So they're trying justify calling a "state" a "collapse". That's a bad metaphor to start with, but then they try to use that metaphor to justify calling lots of other stuff "waves" that are unrelated to waves, and continue to shove that square peg thru a round hole. Hilarious.
Real wave functions collapse based on the measurement apparatus.
There isn't any interference phenomena. It's just bad.
It is what it is now, but when you see people like me grumbling about the name, this is basically why.
It's like all those "I built a monad library!" posts that in fact haven't even come close, they're missing half-a-dozen critical properties of monads, all they can do is "Maybe" or "Either", and then someone else sees that library and thinks that's what "monads" are and pass the confusion down even farther in the next generation of "monad" libraries.

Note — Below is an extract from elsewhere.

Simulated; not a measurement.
{"formula": "Sr3Al2P4", "space_group": "C2/c", "property": "point defect", "of": {"defect": "Mg on Al's site"}, "method": {"name": "HSE06 supercell at one k-point, with the atoms held where r²SCAN left them after a search in PBEsol, and corrected for its size", "program": "VASP 6.6.1, with our DFT code for the band gap and the permittivities, and pydefect 0.10.1 for the correction", "known_error": "Only two deep acceptors' levels were checked, which were 0.06 and 0.13 eV deeper than measured; it binds localised holes less deeply than our study in r²SCAN, by up to 2 eV in the widest gaps."}, "notes": ["Charges from +1 to −1 were calculated, in a supercell of 54 atoms whose images lie 10.2 Å apart. There, at one mean-value k-point, away from Γ, VASP relaxed nine defect structures with PBEsol, and then, with r²SCAN, the best at each charge that the defect held. A relaxation stops, often at its first step in the second functional, once it is predicted to gain under 4 meV more in the first or 8 meV in the second, and that gain is counted. One that runs out of steps may have up to 50 meV left. The size correction (after Kumagai and Oba) uses a static permittivity of 13.3 to 17.2 by axis.", "This Mg has no valence electron left to give once the defect's charge is −1, so at +1 the further holes are on the host's atoms. Only the nearest neighbours are listed, so longer bonds may be left out.", "The remaining notes are on the crystal's structure and ground state.", "The gap in r²SCAN is typically 20 to 30% too narrow, by our tests."], "caution": "Some of these results are doubtful; see the notes after them.", "structure": {"cell": {"a": 13.199, "b": 10.184, "c": 6.682, "beta": 91.21}, "sites": [["Sr", "4e", 0, 0.0983, 0.25], ["Sr", "8f", 0.1226, 0.3692, 0.5427], ["Al", "8f", 0.2051, 0.1231, 0.9197], ["P", "8f", 0.1186, 0.3225, 0.0237], ["P", "8f", 0.1608, 0.0789, 0.5789]], "relaxed_in": "r²SCAN", "starting_structure": "a calculated one from the Materials Project"}, "values": {"host_band_gap_eV": 1.98, "stable_charges": [1, -1], "further_charges_may_be_stable": true, "transition_levels": [{"charges": "+1/-1", "above_valence_band_eV": 0.1, "below_conduction_band_eV": 1.88}]}, "ground_state": {"method": "r²SCAN", "program": "our DFT code", "energy_above_hull_meV_per_atom": 0, "magnetic_order": "none"}, "notes_on_the_results": {"notes": ["VASP then ran HSE06 on three of the defect's structures and on the perfect cell, with the atoms held. Those are the states that were stable in r²SCAN or might become so, and the hybrid hasn't tested any other charge. The valence-band top is the perfect cell's highest level, moved by r²SCAN's step from its k-point to the true top, and the gap of 2.0 eV is HSE06's by our DFT code.", "As the Fermi level rises through the gap, the defect's charge goes from +1 to −1. (+1/−1) lies 0.10 eV above the valence-band top and 1.88 eV below the conduction-band bottom. It takes more than one electron at once, but there the charge 0 lies 0.07 eV higher by a hydrogen-like estimate, so near that a negative U isn't shown.", "Counting from the valence-band top, the study from r²SCAN's energies, in the same gap, has (0/−1) at 0.14 eV. That study's energy at a charge of 0 isn't plain r²SCAN's, whose self-interaction tends to spread a carrier. The trapped hole's energy is taken from its orbital, as calculated in the same structure without that carrier.", "At a charge of −1, it has 4 P at 2.51 to 2.56 Å and 1 Al at 2.98 Å, where Al had 4 P at 2.38 to 2.44 Å and 1 Al at 3.03 Å. At a charge of +1, it has 4 P at 2.40 to 2.55 Å and 1 Al at 2.78 Å, where Al had 4 P at 2.38 to 2.44 Å, and lies 0.4 Å off the site, and one P atom has moved 0.9 Å off its site, and two P have formed a bond of 2.32 Å.", "No starting structure put a second hole into the first one's distortion, so a state with two may lie lower than any here, which would deepen its level or add one.", "A charge of 0 came out stable in r²SCAN, and here its energy is only an estimate, so the level that skips it may be false.", "The level (+1/−1) lies so near the valence-band top that the charge +1 may not be stable.", "The remaining notes are on the crystal's structure and ground state.", "Learned potentials relaxed some other structures of this formula and put them higher, and DFT didn't calculate them, so one may still be lower."]}, "run_times": {"this_property": ["Our DFT code, r²SCAN single point (18 atoms, 24 k-points): 9 s on 4 vCPUs (AMD EPYC).", "Our DFT code, HSE06 single point (18 atoms, 36 k-points): 84 s on 32 vCPUs (AMD EPYC).", "Our DFT code, r²SCAN single point with band energies (18 atoms, 50 k-points, bands at 4 k-points): 13 s on 4 vCPUs (AMD EPYC).", "Our DFT code, r²SCAN DFPT Γ-point phonons, permittivity and Born charges with their ground state (18 atoms, 32 k-points, further k-points of its own for the field's response): 81 s on 16 vCPUs (AMD EPYC).", "pydefect, finite-size charge corrections, 15 runs: 2 to 4 s each on 4 vCPUs (AMD EPYC), summing to 46 s.", "Its runs, timed or not, include those on the perfect crystal, and the semilocal search for the defect's structures."]}}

Words mean what people use them to mean in the end, but there are still some meanings sometimes worth at least trying to defend.
Sorry for another ignorant question. Does WFC have a corresponding algorithm name in constraint solving literature? The paper I mentioned partially reimplements it using answer set programming which seems to be closely related to SAT solving.
Perhaps another angle of frustration with the name is that people apply the Quantum WooWoo to the algorithm and go all "whooaaaa" when it fact it's basically the first thing you might think of when solving a constraint problem.
Which is not to say that is a bad thing. Putting the "simplest solution to this class of problems" into your toolbelt is a good thing. That's why a lot of schools cover things like A* search and linked lists; in the real world you often need some elaborations but there's also plenty of problems you can solve with them as-is and it's a good starting point. It's just the conceptual interference from the name that is a bit annoying.